TED Senior Fellow and Founding Artist of One Million Bones
Naomi Natale wants to bring people closer to the atrocities occurring near and far. As the founder and
director of The Cradle Project, her first large scale installation, Natale called attention and raised funds for the 48 million children orphaned in sub-Saharan Africa. Over 550 cradles were created and donated by artists from around the world who were drawn to Natale’s vision. With One Million Bones, Natale and her team collected 1,000,000 handmade bones created by individuals all over the world. In 2013 they installed them on the National Mall in Washington, D.C to bring attention to the victims of genocide. The short film about the project, also titled One Million Bones, will be released in May 2014.

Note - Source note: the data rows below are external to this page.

{"compound": "Mn₂Fe₃Pd(010) slab", "space_group": "C2/m", "system": "3.5 Å thick film", "method": "DFT-PBEsol", "work function [eV]": 4.49}
{"compound": "Pd₈Zn₂As(001) slab", "space_group": "Immm", "system": "19.7 Å thick film", "method": "r²SCAN+SOC", "work function [eV]": 4.91}
{"compound": "SnGeSe₄", "space_group": "C2/c", "system": "ultrathin sheet, layer count 1", "method": "r²SCAN+D3(BJ)", "electron affinity [eV]": 5.48}
{"compound": "Fe₉Ge(010) slab", "space_group": "C2/m", "system": "6.0 Å thick film", "method": "hybrid DFT (HSE06)", "magnetic moment [μB per atom]": 2.66}
{"compound": "Cd3Hg2Zn2S7", "space_group": "R3m", "method": "PET-OMat-S (machine-learned potential)", "bulk modulus [GPa]": 54}
{"compound": "Cs₂HgF₆", "space_group": "Fm3̄m", "system": "Csᵢ⁰ defect, 36-atom host supercell, chemical potentials taken from the elemental phases", "method": "DFT (LDA)", "remark": "doubtful: it includes the strain energy of another functional's geometry", "formation energy [eV]": -6.23}
{"compound": "ZrTaSi", "system": "thin (001)-oriented layer, ~7 Å thick, indexed on the ordered crystal's axes, outermost Zr replaced by Nb", "method": "DFT (LDA)", "density of states within about 0.2 eV of the Fermi level [states/eV per atom]": 0.576}
{"compound": "ZrCo₂P₂(100) slab", "space_group": "I4/mmm", "system": "7.3 Å thick film", "method": "DFT-PBEsol", "density of states within about 0.2 eV of the Fermi level [states/eV per atom]": 0.796, "largest spin moment on one atom [μB]": 0.000}
{"compound": "Dy₂Pd₂Cd(100) slab", "space_group": "P4/mbm", "system": "3.8 Å thick film", "method": "DFT-PBEsol", "surface energy [J/m²]": 1.21}
{"compound": "Sc₅Ir₄Pd(110) slab", "space_group": "P4/mmm", "system": "6.7 Å thick film", "method": "hybrid DFT (HSE06)", "density of states within about 0.2 eV of the Fermi level [states/eV per atom]": 0.381}
{"compound": "CaCu₂Al₂", "space_group": "I4/mmm", "system": "Vac_{Cu}⁰ defect (4-fold site), 30-atom host supercell, chemical potentials taken from the elemental phases", "method": "MACE-MPA-0 (machine-learned potential)", "formation energy [eV]": 0.58}
{"compound": "CsCl-type iron monoaluminide", "system": "Hg_{Al} defect, with 25% mercury", "method": "r²SCAN+rVV10", "remark": "doubtful: the cells may be in different spin or electronic states, so their differences needn't come from the stated change", "density of states within about 0.4 eV of the Fermi level [states/eV per atom]": 1.046, "spin polarisation near the Fermi level [%]": -73.20}
{"compound": "La5TlSe3S", "space_group": "Cm", "method": "DFT-PBEsol", "density of states within about 0.4 eV of the Fermi level [states/eV per atom]": 0.508, "energy of mixing from La5TlSe4 and La5TlS4 in the I4/m structure [meV/atom]": 4.205}
{"compound": "EuSeO₃Cl", "space_group": "Pnma", "system": "Cr_{Se} defect, 1 in every 4 substituted", "method": "DFT-PBEsol", "lattice constant a [Å]": 7.509, "lattice constant b [Å]": 7.151, "lattice constant c [Å]": 8.838, "mean distance from the doped site to its 3 nearest neighbours [Å]": 1.634, "change in volume per atom [%]": 4.002}
{"compound": "PdAu3Cu3Sn5", "space_group": "Cm", "method": "r²SCAN+SOC", "density of states within about 0.4 eV of the Fermi level [states/eV per atom]": 0.363}
{"compound": "SrMg2Ag4", "space_group": "I4/mmm", "method": "DFT (r2SCAN)", "lattice constant a [Å]": 7.235, "lattice constant c [Å]": 5.692, "density [g/cm³]": 6.328, "mean distance to the nearest neighbour [Å]": 2.859, "shortest distance between two atoms [Å]": 2.796}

Natale has received numerous awards, including the prestigious TED Global Fellowship (2009), and the Professional Achievement Award from the School of Arts and Humanities at Richard Stockton College of New Jersey (2009). Naomi has served as an artist-in-residence at Columbia College of Chicago in 2008, 2010, and 2011. She is currently a TED Senior Fellow and was a 2010 Carl Wilkens Fellow.

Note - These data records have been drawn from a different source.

Computed values

- wurtzite zinc(II) sulfide in P6₃mc: PET-OMat-S+D3(BJ) (machine-learned potential) relative energy E_rel (reference: P3m1 structure) 3.07 meV/atom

First-principles data

TlAlS2 [I-4m2]
functional: HSE06
average volume per atom: 23.2 Å^3/atom

orthorhombic TiNb$_2$Pt [Ama2]
functional: optB88-vdW
average volume per atom: 16.9 Å^3/atom

orthorhombic Ru$_2$PtNi [Cmmm], biaxially strained by +2.4% in the (100) plane
functional: r²SCAN
electron-phonon mass enhancement parameter λ: 0.753
electron mean free path at room temperature: 2.839 nm

tetragonal ordered Ta$_{0.5}$Nb$_{2.5}$Fe [I4/mmm]
functional: HSE06
density of states within about 0.2 eV of the Fermi energy: 0.768 states/eV per atom
spin polarization near the Fermi level: 6.19 %
C11: 152.9 GPa
C12: 182.2 GPa
C13: 146.0 GPa
C33: 177.0 GPa

orthorhombic TaNb$_2$WP$_4$ [Pmm2]
functional: PBEsol
θ$_D$ from elastic constants: 496.1 K

trigonal TiVTaS$_6$ [P3m1]
functional: rVV10
density of states within about 0.2 eV of the Fermi energy: 0.442 states/eV per atom
spin polarization near the Fermi level: 27.68 %
largest single-site spin moment (m$_{max}$): 1.024 Bohr magnetons

trigonal Zr$_4$Sn$_2$CN [P$\bar{3}$m1]
functional: PET-OMat-S (machine-learned potential)
isotropic shear modulus μ (Hill approximation): 70.65 GPa
modulus of elasticity (Hill average): 179.3 GPa
C11: 208.3 GPa
C12: 88.95 GPa
C13: 83.72 GPa
C33: 234.4 GPa

rhombohedral Sr$_2$BN$_2$I [R$\bar{3}$m]
functional: M05
calculated minimum direct band gap: 5.341 eV

tetragonal GdFe$_2$Si$_2$ [I4/mmm]
functional: PBEsol
average volume per atom: 14.6 Å^3/atom

orthorhombic Al$_2$Sn$_2$Se$_3$S [Fmm2]
functional: PBEsol
average volume per atom: 24.8 Å^3/atom

tetragonal Y$_4$Ru$_3$Pd [P4/mmm]
functional: PBEsol
remark: without LO-TO splitting
highest optical phonon frequency at Γ: 226 cm⁻¹

hexagonal Sc$_3$Zr [P$\bar{6}$m2]
functional: r²SCAN
formation energy: 0.00 eV atom⁻¹

monoclinic Ca$_3$CoC$_4$ [C2/m], biaxially strained by +1% in the (100) plane
functional: PBEsol+DMFT
long-time d-shell moment in the paramagnet (maximum over sites): 0.432 Bohr magnetons
largest instantaneous d-electron local moment: 1.377 Bohr magnetons
ratio of the quasiparticle effective mass to the band mass: 1.788

tetragonal Fr$_2$AuCl$_5$ [P4/mmm], cell parameters taken from Fr$_2$CuCl$_5$
functional: v2-sregTM
density of states within about 0.2 eV of the Fermi energy: 0.460 states/eV per atom

tetragonal HfNbCu$_2$Si$_4$ [P4mm]
functional: r2SCAN+SOC
formation energy: -0.46 eV atom⁻¹

Fe3Ge [Pm-3m], +1.6% biaxial strain in the (001) plane
functional: PBEsol
density of states within about 0.2 eV of the Fermi energy: 0.775 states/eV per atom
⟨v$_F$⟩: 2.382 10⁵ m/s
spin polarization near the Fermi level: -63.86 %
largest single-site spin moment (m$_{max}$): 2.250 Bohr magnetons
strain-induced change in total energy: 2.454 meV per atom
mean in-plane stress σ$_∥$ (positive = tensile): 2.010 GPa
experiment: unstrained Fe3Ge (Pm-3m): ordered moment = 2.2 μB (for Fe, by magnetisation measurements)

One Million Bones: Tangible Social Activism
Naomi Natale is a social activist who uses art to bring about and inspire social change. She accomplishes this by creating large-scale art installations that engage hundreds and thousands of artists, activists and children to act on behalf of a social cause. Through her experiences, Natale has come to realize that the tangible—giving people something they can physicially do, or create, to help raise awareness—is crucial.
In this engaging, visually stunning and emotionally moving talk, Natale shares her story: she talks about what brought her to humanitarian through work, what she wants to achieve through her art, and urges her audience to find their own artistic way to participate in social justice. Natale discusses her work with One Million Bones, and how the experience of making a bone connects people in a very real, personal way to the difficult and complex issue of genocide. The action of creating a bone is the first step that brings a new activist to the cause and inspires hope. Natale believes that by inspiring action through art, you can change the world one person at a time. She leaves her audiences with the tools, the ideas, and plenty of the motivation to do just that.